Scotland’s universities ‘to fall down league tables’ unless criteria changed to include number of poor students

His intervention came after Scotland’s universities announced at the weekend they will introduce a two-tier entry system to make it easier for poor youngsters to win a place.

They will publish new minimum entry requirements for every course by 2019, while middle-class children will continue to be assessed against the existing, tougher thresholds.

Five Scottish universities featured in a list of the world’s top 200 institutions published in September, with Edinburgh in 27th place, Glasgow in 80th position and St Andrews falling 33 places to 143rd. Aberdeen was ranked 185 and Dundee 187.

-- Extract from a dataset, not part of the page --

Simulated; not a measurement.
{"formula": "BaBi2B4O10", "space_group": "P2_1/c", "property": "point defect", "of": {"defect": "Be on B's site", "site": ["B", "4e", 0.1971, 0.1292, 0.659]}, "method": {"name": "r²SCAN supercell at one k-point, searched from several starting structures in PBEsol, corrected for its size, and set against HSE06's band edges", "program": "VASP 6.6.1, with our DFT code for the band edges and the permittivity, and pydefect 0.10.1 for the correction", "known_error": "Twenty-four acceptors' levels were 0.26 eV from measured ones on average, and mostly too deep, and localised holes were up to 0.8 eV too deep; formation energies were 0.5 eV off for Schottky and Frenkel pairs, nearly all in halides, and a like calculation of neutral oxygen vacancies was 0.8 eV off."}, "notes": ["Only the nearest neighbours are listed, so longer bonds may be left out. In such a compound of Bi, HSE06's gap may be too wide as well as too narrow, and the levels' depths err with it. The edges' error also passes into the formation energies of charged states, and of those with a shallow or localised carrier.", "The remaining notes are on the crystal's structure and ground state.", "With spin–orbit coupling a gap in r²SCAN is usually too narrow, so it needn't be nearer the real one than the gap without."], "caution": "Some of these results are doubtful; see the notes after them.", "values": {"host_band_gap_eV": 4.7, "stable_charges": [0, -1], "further_charges_may_be_stable": true, "transition_levels": [{"charges": "0/-1", "above_valence_band_eV": 1.23, "below_conduction_band_eV": 3.47, "kind": "hole localised at the defect"}], "formation_energy_with_fermi_level_at_valence_band_top_eV": {"+1": 1.48, "0": 1.2, "-1": 2.43}, "formation_energy_with_fermi_level_in_mid_gap_eV": 0.08, "growth_for_these_energies": {"favours_the_defect": "most", "chemical_potentials_from_elements_at_0_K_eV": {"Be": -4.86, "B": -5.17}, "in_equilibrium_with": ["O₂ gas at 1000 K and 1 bar", "solid Bi₂O₃ from the Materials Project", "solid BaBe₂(BO₃)₂ from the Materials Project"]}, "unpaired_electrons": {"0": 1, "-1": 0}, "capture_of_a_carrier": {"charge_before": 0, "captures": "electron", "zero_phonon_line_eV": 3.47, "relaxation_energy_eV": 1.22, "mean_phonon_energy_meV": 87, "huang_rhys_factor": null, "classical_barrier_to_nonradiative_capture_eV": 1.03, "emission_peak_if_radiative_eV": 2.24, "emission_width_at_300_K_eV": 0.8}}, "structure": {"cell": {"a": 10.173, "b": 6.392, "c": 12.491, "beta": 102.99}, "sites": [["Ba", "4e", 0.1276, 0.0936, 0.3765], ["Bi", "4e", 0.273, 0.6493, 0.6283], ["Bi", "4e", 0.4834, 0.178, 0.6169], ["B", "4e", 0.0063, 0.1094, 0.1048], ["B", "4e", 0.1971, 0.1292, 0.659], ["B", "4e", 0.2166, 0.5842, 0.3276], ["B", "4e", 0.3879, 0.2049, 0.8297], ["O", "4e", 0.0556, 0.5818, 0.6374], ["O", "4e", 0.0889, 0.2353, 0.5766], ["O", "4e", 0.1264, 0.6641, 0.3996], ["O", "4e", 0.1323, 0.0083, 0.73], ["O", "4e", 0.2733, 0.5024, 0.0966], ["O", "4e", 0.2874, 0.7272, 0.7982], ["O", "4e", 0.2889, 0.2124, 0.2257], ["O", "4e", 0.313, 0.0653, 0.8885], ["O", "4e", 0.4385, 0.124, 0.4054], ["O", "4e", 0.4959, 0.0965, 0.7901]], "relaxed_in": "r²SCAN", "starting_structure": "a calculated one from the Materials Project"}, "ground_state": {"method": "r²SCAN", "program": "our DFT code", "energy_above_hull_meV_per_atom": 0, "magnetic_order": "none"}, "notes_on_the_results": {"notes": ["Charges from +1 to −1 were calculated, in a supercell of 136 atoms whose images lie 12.0 Å apart. There, at one mean-value k-point, away from Γ, VASP relaxed eleven defect structures with PBEsol, and then, with r²SCAN, the best at each charge that the defect held. A relaxation stops, often at its first step in the second functional, once it is predicted to gain under 4 meV more in the first or 8 meV in the second, and that gain is counted. One that runs out of steps may have up to 50 meV left. The size correction (after Kumagai and Oba) uses a static permittivity of 11.1 to 16.0 by axis. Of three sites it is on the one that is lowest at a charge of −1, by 0.14 and 0.25 eV in PBEsol. Its other charges were started only there, and on another site its levels may differ. Of the four sites that B has, only three were calculated.", "Aligned by the mean electrostatic potential, HSE06's valence-band top lies 0.59 eV below r²SCAN's, and its conduction-band bottom 0.22 eV above r²SCAN's, whose gap is 3.89 eV with the supercell's settings. These values leave out spin–orbit coupling, which narrows the ground state's gap by 0.41 eV. Unless it is said below, a deep level stays put while those edges move, so its depth changes by that edge's shift.", "At the level (0/−1) the hole is localised on a single O (one with 1 B, 2 Ba and 1 Be neighbours). Its energy is taken from the orbital that it empties, in the distorted cell with that orbital filled, since r²SCAN would spread it out, and moves with the valence-band top from r²SCAN to HSE06. It isn't known whether the defect can turn positive, since no starting structure put a second hole into the first one's distortion.", "At a charge of −1, it has 4 O at 1.56 to 1.66 Å, where B had 4 O at 1.44 to 1.50 Å. At a charge of 0 the defect has the localised hole. 70% of its orbital is on one O, with 12% on another O nearby. The first O's bond to B, of 1.41 Å, lengthens by 0.06 Å, its bond to Be, of 1.56 Å, lengthens by 0.08 Å, and its 2 bonds to Ba, of 2.70 to 3.09 Å, lengthen by between 0.12 and 0.26 Å. Farther out, one O at 2.81 Å moves most, by 0.25 Å.", "At a charge of +1 it or the atoms near it can rearrange, but the best such structure that was found misses being stable by 0.29 eV where it comes nearest: it has 4 O at 1.52 to 1.66 Å, where B had 4 O at 1.44 to 1.50 Å, and lies 0.3 Å off the site, and one O atom has moved 0.8 Å off its site, and two O have formed a bond of 1.51 Å.", "At a charge of 0 the defect can capture an electron from the conduction-band bottom, which frees 3.47 eV. The atoms then move, by 3.7 amu^½ Å in mass-weighted distance, and give 1.22 eV to phonons, so the emission peaks at 2.24 eV. Of that relaxation, 0.30 eV is the correction for the cell's size, mostly for the ions' polarisation beyond it. The motion and its forces are only those within the cell. By the forces that set off that motion, the phonons' mean energy is 87 meV, and so the Huang–Rhys factor is 14. That makes the band 0.77 eV wide at half its height in the cold, and 0.80 eV at 300 K. The two states' parabolas cross 1.0 eV up, which is the classical barrier to capture without light. Any error in HSE06's gap passes into these energies. Stiff modes rule the phonons' mean energy, and far softer ones the atoms' motion, so that Huang–Rhys factor can't be trusted. The electron is taken from its band's edge, though by this method it first traps itself in this crystal, by 0.56 eV, which would lower the zero-phonon line by as much. In our tests in GaN, this method's emission peaks were 0.15 to 0.9 eV too low.", "By this method a hole also traps itself in the perfect crystal, by 0.51 eV, so no more than the rest of its depth binds it to the defect.", "O₂ is taken as no richer than at 1000 K and 1 bar, and all else is at 0 K. With the Fermi level less than 2.27 eV below the conduction-band bottom its energy is below zero, so it would form until it had pushed the Fermi level back.", "The remaining notes are on the crystal's structure and ground state.", "The ground state's band edges weren't searched for again with spin–orbit coupling, so its gap with that may be too wide.", "Without spin–orbit coupling, a wide gap in r²SCAN of an oxide of Bi is typically within about 10% of the measured edge of absorption."]}, "run_times": {"this_property": ["Our DFT code, r²SCAN single point (68 atoms, 18 k-points): 20 s on 16 vCPUs (AMD EPYC).", "Our DFT code, HSE06 single point with band energies (68 atoms, 12 k-points, bands at 2 k-points): 6.1 min on 32 vCPUs (AMD EPYC).", "Our DFT code, r²SCAN single point with band energies (68 atoms, 30 k-points, bands at 4 k-points): 18 s on 16 vCPUs (AMD EPYC).", "Our DFT code, r²SCAN DFPT Γ-point phonons, permittivity and Born charges with their ground state (68 atoms, 18 k-points, further k-points of its own for the field's response): 7.0 min on 16 vCPUs (AMD EPYC).", "pydefect, finite-size charge corrections, 16 runs: 2 to 6 s each on 4 vCPUs, summing to 65 s.", "Its runs, timed or not, include those on the perfect crystal, and any on an element, but not those behind its hull of competing phases."]}}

Mr Scott said “the briefest of glances” at a university website or prospectus reveals the importance of league table rankings, which are used as a “measure of prestige” and focus heavily on research.

He said those universities with other priorities, such as widening access, “will not be fairly measures in these circumstances”.

Highlighting the importance given to first-year entrants’ exam results, Mr Scott said: “If an institution introduces contextual admissions thus encouraging entry to those from disadvantaged backgrounds with lower attainment, this will have an adverse impact on their score.

“They are either penalised for undertaking a vital social mission or prioritise their position on a league table at the expense of access.” 

A Universities Scotland spokesman said: Access isn’t given the same prominence in league tables, as it is by institutions, but there is extensive data and reporting on access. Some league tables capture students’ average attainment on entry as part of their rankings. 

“This means that lower entry requirements, as announced this week with the aim of widening access, could adversely affect an institution’s ranking, but we are pushing ahead with minimum entry requirements anyway.”

An Edinburgh University spokesman said: “We are confident in the capability of our all our students and do not expect further progress on access to impact on our international ranking.”

Shirley-Anne Somerville, the SNP’s Higher Education Minister, said: “The narrow focus of league tables on academic and research excellence overlooks those institutions that are taking action on fair access and putting their social responsibilities first. 

“I would encourage universities to reflect on the commissioner’s report and I look forward to discussing the proposals in more detail with the sector over the coming months.”